The petitioners asserted that the election was marred by
rigging and manipulations adding that the INEC violated its own regulations
when it announced the results when at the time of the announcement, the total
polling unit results had yet to be fully scanned, uploaded, and transmitted electronically
as required by the electoral act.
In a response filed on Monday night, INEC, through its
lawyer, Abubakar Mahmoud, said the reliefs sought by Obi and his party are not
grantable.
The commission prayed the court to either “dismiss or strike
out the petition for being grossly incompetent, abusive, vague, nebulous,
generic, general, non-specific, ambiguous, equivocal, hypothetical and
academic”.
INEC argued that the grounds of the petition are vague.
The commission further discredited the petitioners over the
claim that Tinubu was not elected by the majority of lawful votes cast.

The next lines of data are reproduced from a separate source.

Computed values

Task: estimate the PBEsol result for orthorhombic CsRbLi4AsP in Pmm2, No. 25.
Answer: isotropic shear modulus μ (Hill approximation) 12.34 GPa, E_Hill 30.96 GPa, maximum phonon frequency at Γ (simulation cell) 455.0 cm-1, E_mix (ref. CsRbLi4As2 and CsRbLi4P2, both Pmm2) 1.889 meV/atom, ν_VRH 0.254 and longitudinal wave speed cL in a polycrystal 3.558 km s⁻¹

Q: What does MACE-MPA-0 (machine-learned potential) give for Ta5Mo3 in Im-3m?
A: The isotropic shear modulus μ (Hill approximation) is 60.71 GPa, the E_Hill is 168.4 GPa, the single-crystal elastic constant C11 is 394.0 GPa, the single-crystal elastic constant C12 is 173.8 GPa, the single-crystal elastic constant C44 is 39.83 GPa and the ν_VRH is 0.387.

Task: estimate the MACE-MPA-0 (machine-learned potential) result for hexagonal Ti2AgCuAl2 in P-6m2, No. 187.
Answer: isotropic shear modulus μ (Hill approximation) 57.21 GPa, E_Hill 145.2 GPa, single-crystal elastic constant C11 223.9 GPa, single-crystal elastic constant C12 87.42 GPa, single-crystal elastic constant C13 59.87 GPa and single-crystal elastic constant C33 127.9 GPa

Q: What does PBEsol give for tetragonal CdHg4Se2Te3 in I-4m2, No. 119?
A: The isotropic shear modulus μ (Hill approximation) is 13.50 GPa, the E_Hill is 36.82 GPa, the single-crystal elastic constant C11 is 69.56 GPa, the single-crystal elastic constant C12 is 27.30 GPa, the single-crystal elastic constant C13 is 39.52 GPa and the single-crystal elastic constant C33 is 53.48 GPa.

Q: What does MACE-MPA-0 (machine-learned potential) give for orthorhombic Ti3Mg5 in Pmmm, No. 47?
A: The isotropic shear modulus μ (Hill approximation) is 23.29 GPa, the E_Hill is 61.79 GPa, the ν_VRH is 0.326, the longitudinal wave speed cL in a polycrystal is 5.736 km s⁻¹, the polycrystalline shear wave velocity is 2.913 km s⁻¹ and the elastic-constant Debye temperature TD is 357.8 K.

Task: estimate the PET-MAD-S 1.6 (machine-learned potential) result for orthorhombic Nb6Mo5W in Imm2, No. 44.
Answer: isotropic shear modulus μ (Hill approximation) 50.58 GPa, E_Hill 136.2 GPa, maximum phonon frequency at Γ (simulation cell) 206.8 cm-1, E_mix (ref. NbW and NbMo, both Fd-3m) 1.342 meV/atom, ν_VRH 0.347 and longitudinal wave speed cL in a polycrystal 4.630 km s⁻¹

Task: estimate the MACE-MPA-0 (machine-learned potential) result for orthorhombic Mo3Rh in Immm, No. 71.
Answer: isotropic shear modulus μ (Hill approximation) 59.15 GPa, E_Hill 165.4 GPa, ν_VRH 0.398, longitudinal wave speed cL in a polycrystal 5.750 km s⁻¹, polycrystalline shear wave velocity 2.367 km s⁻¹ and elastic-constant Debye temperature TD 320.8 K

Q: What does PBEsol give for monoclinic MgCu2SnTe3Se in Cm, No. 8?
A: The isotropic shear modulus μ (Hill approximation) is 18.37 GPa, the E_Hill is 49.25 GPa, the ν_VRH is 0.340, the longitudinal wave speed cL in a polycrystal is 3.726 km s⁻¹, the polycrystalline shear wave velocity is 1.833 km s⁻¹ and the elastic-constant Debye temperature TD is 202.3 K.

Q: What does LDA give for rhombohedral ZnHfN2 in R-3m, No. 166?
A: The isotropic shear modulus μ (Hill approximation) is 82.79 GPa, the E_Hill is 222.3 GPa, the single-crystal elastic constant C11 is 494.3 GPa, the single-crystal elastic constant C12 is 150.9 GPa and the single-crystal elastic constant C13 is 123.0 GPa.

Q: What does PET-OMat-S (machine-learned potential) give for CaZnLaAg in P4mm?
A: The isotropic shear modulus μ (Hill approximation) is 19.68 GPa, the E_Hill is 50.11 GPa, the single-crystal elastic constant C11 is 54.05 GPa, the single-crystal elastic constant C12 is 28.60 GPa, the single-crystal elastic constant C13 is 26.37 GPa and the single-crystal elastic constant C33 is 60.40 GPa.

Q: What does PBEsol give for monoclinic Sc5GaN6 in Cm, No. 8?
A: The isotropic shear modulus μ (Hill approximation) is 45.41 GPa, the E_Hill is 123.9 GPa, the maximum phonon frequency at Γ (simulation cell) is 609.3 cm-1, the E_mix (ref. GaN and ScN, both F-43m) is 36.83 meV/atom, the ν_VRH is 0.364 and the longitudinal wave speed cL in a polycrystal is 7.462 km s⁻¹.

Q: What does PET-MAD-S 1.6+D3(BJ) (machine-learned potential) give for orthorhombic YTeBr in Pmmn, No. 59?
A: The isotropic shear modulus μ (Hill approximation) is 11.62 GPa, the E_Hill is 29.84 GPa and the ν_VRH is 0.284.

Task: estimate the PET-MAD-S 1.6 (machine-learned potential) result for orthorhombic CsRbCaFI3 in Imm2, No. 44.
Answer: isotropic shear modulus μ (Hill approximation) 8.05 GPa, E_Hill 20.89 GPa, ν_VRH 0.298, longitudinal wave speed cL in a polycrystal 2.676 km s⁻¹, polycrystalline shear wave velocity 1.435 km s⁻¹ and elastic-constant Debye temperature TD 139.6 K

Q: What does MACE-MPA-0 (machine-learned potential) give for rhombohedral Y2TeH4 in R-3m, No. 166?
A: The isotropic shear modulus μ (Hill approximation) is 52.44 GPa, the E_Hill is 127.7 GPa, the single-crystal elastic constant C11 is 161.1 GPa, the single-crystal elastic constant C12 is 40.63 GPa, the single-crystal elastic constant C13 is 27.33 GPa and the single-crystal elastic constant C33 is 166.6 GPa.

Task: estimate the MACE-MPA-0 (machine-learned potential) result for CaNi2PtAl2 in Cmmm.
Answer: isotropic shear modulus μ (Hill approximation) 60.05 GPa, E_Hill 150.6 GPa, maximum phonon frequency at Γ (simulation cell) 327.5 cm-1, E_mix (ref. CaNi3Al2 and CaPt3Al2, both P6/mmm) -45.98 meV/atom, ν_VRH 0.254 and longitudinal wave speed cL in a polycrystal 5.114 km s⁻¹

Task: estimate the MACE-MPA-0 (machine-learned potential) result for orthorhombic MoWIrNi in Fmmm, No. 69.
Answer: isotropic shear modulus μ (Hill approximation) 121.2 GPa, E_Hill 319.7 GPa, maximum phonon frequency at Γ (simulation cell) 195.4 cm-1, E_mix (ref. Mo2IrNi and W2IrNi, both Pmmm) 1.172 meV/atom, ν_VRH 0.318 and longitudinal wave speed cL in a polycrystal 5.404 km s⁻¹

Q: What does MACE-MPA-0 (machine-learned potential) give for Rh4Pt in I4/m?
A: The isotropic shear modulus μ (Hill approximation) is 132.8 GPa, the E_Hill is 343.8 GPa, the single-crystal elastic constant C11 is 429.7 GPa, the single-crystal elastic constant C12 is 189.1 GPa, the single-crystal elastic constant C13 is 215.8 GPa and the single-crystal elastic constant C33 is 407.8 GPa.

Q: What does SevenNet-0 (machine-learned potential) give for rhombohedral K3RbCdAs2 in R3m, No. 160?
A: The isotropic shear modulus μ (Hill approximation) is 6.16 GPa, the E_Hill is 15.83 GPa, the single-crystal elastic constant C11 is 21.44 GPa, the single-crystal elastic constant C12 is 8.07 GPa, the single-crystal elastic constant C13 is 7.37 GPa and the single-crystal elastic constant C33 is 22.31 GPa.

Task: estimate the PBEsol result for orthorhombic MgHg3STe3 in Amm2, No. 38.
Answer: isotropic shear modulus μ (Hill approximation) 12.80 GPa, E_Hill 34.92 GPa, ν_VRH 0.364, longitudinal wave speed cL in a polycrystal 2.968 km s⁻¹, polycrystalline shear wave velocity 1.371 km s⁻¹ and elastic-constant Debye temperature TD 145.2 K

Task: estimate the PET-OMat-S+D3(BJ) (machine-learned potential) result for monoclinic Ga2AlTe3 in C2/m, No. 12.
Answer: isotropic shear modulus μ (Hill approximation) 14.51 GPa, E_Hill 36.25 GPa and ν_VRH 0.249

Q: What does PET-MAD-S 1.6 (machine-learned potential) give for monoclinic HfTi2Te3H6 in Cm, No. 8?
A: The isotropic shear modulus μ (Hill approximation) is 34.27 GPa, the E_Hill is 88.41 GPa, the maximum phonon frequency at Γ (simulation cell) is 1334 cm-1, the E_mix (ref. HfTeH2 and TiTeH2, both R3m) is 2.525 meV/atom, the ν_VRH is 0.290 and the longitudinal wave speed cL in a polycrystal is 4.061 km s⁻¹.

In the lab, Fe (Im-3m) at ambient pressure shows a Young's modulus of 211.4 GPa (293 K, soft) and a Poisson's ratio of 0.293 (293 K, soft). In the lab, Fe (α bcc, Im-3m) at ambient pressure shows a shear modulus of 82 GPa.
Task: estimate the PET-OMAD-S (machine-learned potential) result for cubic Fe in Fm-3m, No. 225 (at 7.5 GPa).
Answer: isotropic shear modulus μ (Hill approximation) 216.8 GPa, E_Hill 535.7 GPa, single-crystal elastic constant C11 546.8 GPa, single-crystal elastic constant C12 233.3 GPa, single-crystal elastic constant C44 269.3 GPa and ν_VRH 0.236

Task: estimate the PET-OMat-S (machine-learned potential) result for PbGeSi6 in Amm2.
Answer: isotropic shear modulus μ (Hill approximation) 41.20 GPa, E_Hill 103.0 GPa, ν_VRH 0.250, longitudinal wave speed cL in a polycrystal 5.525 km s⁻¹, polycrystalline shear wave velocity 3.190 km s⁻¹ and elastic-constant Debye temperature TD 370.8 K

Task: estimate the SevenNet-l3i5 (machine-learned potential) result for tetragonal HfNi2Si3 in P-4m2, No. 115.
Answer: isotropic shear modulus μ (Hill approximation) 34.17 GPa, E_Hill 95.59 GPa, single-crystal elastic constant C11 211.9 GPa, single-crystal elastic constant C12 143.4 GPa, single-crystal elastic constant C13 130.8 GPa and single-crystal elastic constant C33 188.0 GPa

Task: estimate the PET-MAD-S 1.6 (machine-learned potential) result for monoclinic Tl2Sn2S3 in C2/m, No. 12.
Answer: isotropic shear modulus μ (Hill approximation) 13.84 GPa, E_Hill 35.04 GPa, maximum phonon frequency at Γ (simulation cell) 260.7 cm-1, ν_VRH 0.266, longitudinal wave speed cL in a polycrystal 2.596 km s⁻¹ and polycrystalline shear wave velocity 1.467 km s⁻¹

Task: estimate the PET-OMat-S (machine-learned potential) result for rhombohedral TaZrCrMo3 in R3m, No. 160.
Answer: isotropic shear modulus μ (Hill approximation) 57.04 GPa, E_Hill 156.6 GPa, single-crystal elastic constant C11 299.1 GPa, single-crystal elastic constant C12 180.1 GPa, single-crystal elastic constant C13 155.4 GPa and single-crystal elastic constant C33 275.4 GPa

Task: estimate the revPBE0 result for orthorhombic ordered Mg0.5Zn0.5Se in Pna21, No. 33.
Answer: isotropic shear modulus μ (Hill approximation) 21.39 GPa, E_Hill 56.53 GPa, maximum phonon frequency at Γ (simulation cell) 291.5 cm-1, ν_VRH 0.321, longitudinal wave speed cL in a polycrystal 4.462 km s⁻¹ and polycrystalline shear wave velocity 2.291 km s⁻¹

Q: What does PBEsol give for rhombohedral Y2CS in R3m, No. 160?
A: The isotropic shear modulus μ (Hill approximation) is 65.98 GPa, the E_Hill is 165.2 GPa, the single-crystal elastic constant C11 is 203.9 GPa, the single-crystal elastic constant C12 is 69.69 GPa and the single-crystal elastic constant C13 is 51.81 GPa.

Q: What does MACE-MPA-0 (machine-learned potential) give for hexagonal Sr3ZnGa3Si2 in P-62m, No. 189?
A: The isotropic shear modulus μ (Hill approximation) is 20.10 GPa, the E_Hill is 51.78 GPa, the single-crystal elastic constant C11 is 59.43 GPa, the single-crystal elastic constant C12 is 34.59 GPa, the single-crystal elastic constant C13 is 22.34 GPa and the single-crystal elastic constant C33 is 91.21 GPa.

Q: What does PET-OMat-S (machine-learned potential) give for cubic Pt6AuBi in Fm-3m, No. 225?
A: The isotropic shear modulus μ (Hill approximation) is 24.24 GPa, the E_Hill is 69.64 GPa, the single-crystal elastic constant C11 is 197.2 GPa, the single-crystal elastic constant C12 is 176.1 GPa, the single-crystal elastic constant C44 is 41.80 GPa and the ν_VRH is 0.437.

Task: estimate the PET-OMAD-S (machine-learned potential) result for cubic TiVW2 in F-43m, No. 216.
Answer: isotropic shear modulus μ (Hill approximation) 50.29 GPa, E_Hill 139.5 GPa, single-crystal elastic constant C11 274.4 GPa, single-crystal elastic constant C12 171.5 GPa, single-crystal elastic constant C44 49.52 GPa and ν_VRH 0.387

Task: estimate the PBEsol result for trigonal Hg2Mg4SeTe5 in P3m1, No. 156.
Answer: isotropic shear modulus μ (Hill approximation) 11.44 GPa, E_Hill 31.25 GPa, single-crystal elastic constant C11 55.03 GPa, single-crystal elastic constant C12 33.46 GPa, single-crystal elastic constant C13 27.42 GPa and single-crystal elastic constant C33 63.03 GPa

The electoral body argued that the petitioners’ prayer to
declare that Obi scored the majority of lawful votes cast at the election and
be declared winner was defective for failure to join necessary parties and for
lack of requisite particulars and pleading to support same.
The commission said Obi cannot be returned as elected, “not
having polled majority of the lawful votes cast at the election and /or secured
one-quarter of the votes cast at the election in each of at least two-thirds of
all states in the federation and the FCT”.
On the issue of non-representation, INEC said the
petitioners did not have polling agents in all the polling units across Nigeria
as they only submitted a list of 134, 874 polling agents which are 41, 972
short of the 176, 846 polling units across Nigeria.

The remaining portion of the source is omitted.